We have stated that “the district court is to determine the amount of loss [under U.S. S.G. § 2B1.1(b)(1) ] by a preponderance of the evidence, and the district court's findings are not to be overturned unless they are clearly erroneous.” United States v. Triana, 468 F.3d 308, 321 (6th Cir.2006) (citation omitted). However, we review the district court's “methodology for calculating loss”-to wit, “whether those facts as determined by the district court warrant the application of a particular” offense-level increase-de novo. Id. (internal quotation marks and citations omitted). In calculating the amount of loss, “[t]he [district] court need only make a reasonable estimate of the loss. The sentencing judge is in a unique position to assess the evidence and estimate the loss based upon that evidence. For this reason, the [district] court's loss determination is entitled to appropriate deference.” U.S.S.G. § 2B1.1 cmt. n.3(C) (2008). Specifically regarding valuation of “cultural heritage resource[s]” such as the Codes, the commentary states: “In a case involving a cultural heritage resource, loss attributable to that cultural heritage resource shall be determined [under] ․ Application Note 2 of the Commentary to § 2B1.5.” U.S. S.G. § 2B1.1 cmt. n.3(F)(vii) (2008).
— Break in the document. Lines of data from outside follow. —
{"formula": "zircon-type TaBO4", "xc": "ML-HSE06 hybrid DFT", "estimated VBM–CBM gap [eV]": 5.3}
{"formula": "CoSbP", "sg": "Pbca", "xc": "ML-HSE06 hybrid DFT", "estimated VBM–CBM gap [eV]": 0.7}
{"formula": "InGaSbTeSe", "sg": "P21/c", "xc": "ML-HSE06 hybrid DFT", "estimated VBM–CBM gap [eV]": 1.2}
{"formula": "K3InBr4 (potassium indium bromide)", "sg": "I4/mmm", "xc": "ML-HSE06 hybrid DFT", "estimated VBM–CBM gap [eV]": 3.1}
{"formula": "Li3Ni(PO4)2", "sg": "I4/mmm", "xc": "ML-HSE06 hybrid DFT", "estimated VBM–CBM gap [eV]": 0.7}
{"formula": "Ca2MnHfO6", "sg": "P21/c", "xc": "ML-HSE06 hybrid DFT", "estimated VBM–CBM gap [eV]": 3.7}
{"formula": "Cs4GeC3", "sg": "Cm", "xc": "ML-HSE06 hybrid DFT", "estimated VBM–CBM gap [eV]": 1.7}
{"formula": "K2Sc2Mn2As2S9", "sg": "P-1", "xc": "ML-HSE06 hybrid DFT", "estimated VBM–CBM gap [eV]": 2.4}
{"formula": "RaLa2Pt2Pb3O12", "sg": "I-4m2", "xc": "ML-HSE06 hybrid DFT", "estimated VBM–CBM gap [eV]": 0.5}
{"formula": "K2Co4O7", "sg": "P-31m", "xc": "ML-HSE06 hybrid DFT", "estimated VBM–CBM gap [eV]": 4.0}
{"formula": "Ba2Sc2Se5", "sg": "Pnna", "xc": "ML-evGW0", "estimated VBM–CBM gap [eV]": 2.9}
{"formula": "Ba2CeAg5Bi3B9S24", "sg": "P3", "xc": "ML-HSE06 hybrid DFT", "estimated VBM–CBM gap [eV]": 2.4}
{"formula": "cubic ZnZrF6", "xc": "ML-HSE06 hybrid DFT", "estimated VBM–CBM gap [eV]": 8.5}
{"formula": "CaTi2Te5 (calcium titanium telluride)", "sg": "Cmcm", "xc": "ML-HSE06 hybrid DFT", "estimated VBM–CBM gap [eV]": 0.0}
{"formula": "C13H10Br2O3S", "sg": "P-1", "xc": "ML-HSE06 hybrid DFT", "estimated VBM–CBM gap [eV]": 4.2}
{"formula": "Tl3CdSn4O14 (thallium cadmium tin oxide)", "sg": "R-3m", "xc": "ML-HSE06 hybrid DFT", "estimated VBM–CBM gap [eV]": 0.0}
{"formula": "Ba2AlHgS5", "sg": "Cmc21", "xc": "ML-HSE06 hybrid DFT", "estimated VBM–CBM gap [eV]": 0.0}
{"formula": "Tl2SnCeS4", "sg": "P2/m", "xc": "ML-HSE06 hybrid DFT", "estimated VBM–CBM gap [eV]": 0.0}
{"formula": "LuSb3Te6", "sg": "R-3m", "xc": "ML-evGW0", "estimated VBM–CBM gap [eV]": 1.0}
{"formula": "LiVGeO4", "sg": "Pnma", "xc": "ML-HSE06 hybrid DFT", "estimated VBM–CBM gap [eV]": 3.0}
{"formula": "CsRaLaMoO6", "sg": "F-43m", "xc": "ML-HSE06 hybrid DFT", "estimated VBM–CBM gap [eV]": 3.3}
{"formula": "C14H15FAs2O2S", "sg": "P-1", "xc": "ML-HSE06 hybrid DFT", "estimated VBM–CBM gap [eV]": 3.9}
{"formula": "Ca8ZnB6N12", "sg": "Fd-3m", "xc": "ML-HSE06 hybrid DFT", "estimated VBM–CBM gap [eV]": 3.3}
{"formula": "CdWN2 (cadmium tungsten nitride)", "sg": "P6_3/mmc", "xc": "ML-HSE06 hybrid DFT", "estimated VBM–CBM gap [eV]": 0.0}
{"formula": "Li4ScHf2N5", "sg": "P21/m", "xc": "ML-HSE06 hybrid DFT", "estimated VBM–CBM gap [eV]": 2.3}
{"formula": "La2Si2O7", "sg": "P21/c", "xc": "ML-HSE06 hybrid DFT", "estimated VBM–CBM gap [eV]": 6.9}
{"formula": "Ti(Gd10H8Br2)(Gd2O4)", "sg": "C2", "xc": "ML-HSE06 hybrid DFT", "estimated VBM–CBM gap [eV]": 0.0}
{"formula": "Rb6P4PdPt", "sg": "C2", "xc": "ML-HSE06 hybrid DFT", "estimated VBM–CBM gap [eV]": 0.9}
{"formula": "Ta4H6N4O7", "sg": "P-1", "xc": "ML-HSE06 hybrid DFT", "estimated VBM–CBM gap [eV]": 3.7}
{"formula": "Nd8O9S3", "sg": "C2/m", "xc": "ML-HSE06 hybrid DFT", "remark": "4f levels left out", "estimated VBM–CBM gap [eV]": 3.9}
{"formula": "Pb4Nb3VO12 (lead niobium vanadium oxide)", "sg": "Im-3m", "xc": "ML-HSE06 hybrid DFT", "estimated VBM–CBM gap [eV]": 1.3}
{"formula": "Tl2SnTeAsS5", "sg": "Pnma", "xc": "ML-HSE06 hybrid DFT", "estimated VBM–CBM gap [eV]": 0.5}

That provision, meanwhile, merely restates the idea that the district court “need only make a reasonable estimate of the value of the cultural heritage resource based on available information.” U.S.S.G. § 2B1.5 cmt. n.2(B) (2008). Moreover, the section states that the object's value is, in relevant part, the “commercial value” of the item, U.S.S.G. § 2B1.5 cmt. n.2(A)(ii) (2008), which it defines as “the fair market value of the cultural heritage resource at the time of the offense,” U.S.S.G. § 2B1.5 cmt. n.2(C)(ii) (2008).
Here, the district court received numerous estimates from various sources on the value of the Codes: Expert estimates of the market value of the Maxwell Code ranged from $40,000 to “as much or more than” $112,500, with most at or above $100,000, while expert estimates of the market value of the Freeman Code ranged from $30,000 to $45,000. Ultimately, the district court determined that the value of the Codes was “at a minimum of 120,000,” but that there was “some significant evidence of value in excess of 135,000, which is but frosting on the cake because it does not approach the top limit ․ [of] 200,000.” (Sentencing Hr'g Tr., Dist. Ct. Docket No. 47, at 42.) Moreover, later in its explicit findings of fact, the district court reiterated: “I find that the combined value of the Maxwell Code and Freeman Code is at least $120,000, but not more than $200,000, so that ten additional levels are added pursuant to Guideline Section 2B1.1B1F.” (Id. at 45 (emphasis added).)
The district court's precise language does not definitively establish that it found the Codes to be worth greater than $120,000. However, reading the district court's finding in light of its observation regarding “some significant evidence of value in excess of 135,000” and its belief that U.S. S.G. § 2B1.1(b)(1)(F) (2008) applied, suggests that the district court intended to find the Codes worth greater than $120,000. The evidence adduced regarding the Codes' value further supports this conclusion: The district court's determination indicates that it decided to credit the PSR's analysis-based on victim impact testimony from the Hayes Center's director-as well as Special Agent Holloway's testimony regarding his conversations with various experts, not the statements from McCarty's expert-a Dayton, Ohio book dealer-that would have placed the combined value at or below $120,000.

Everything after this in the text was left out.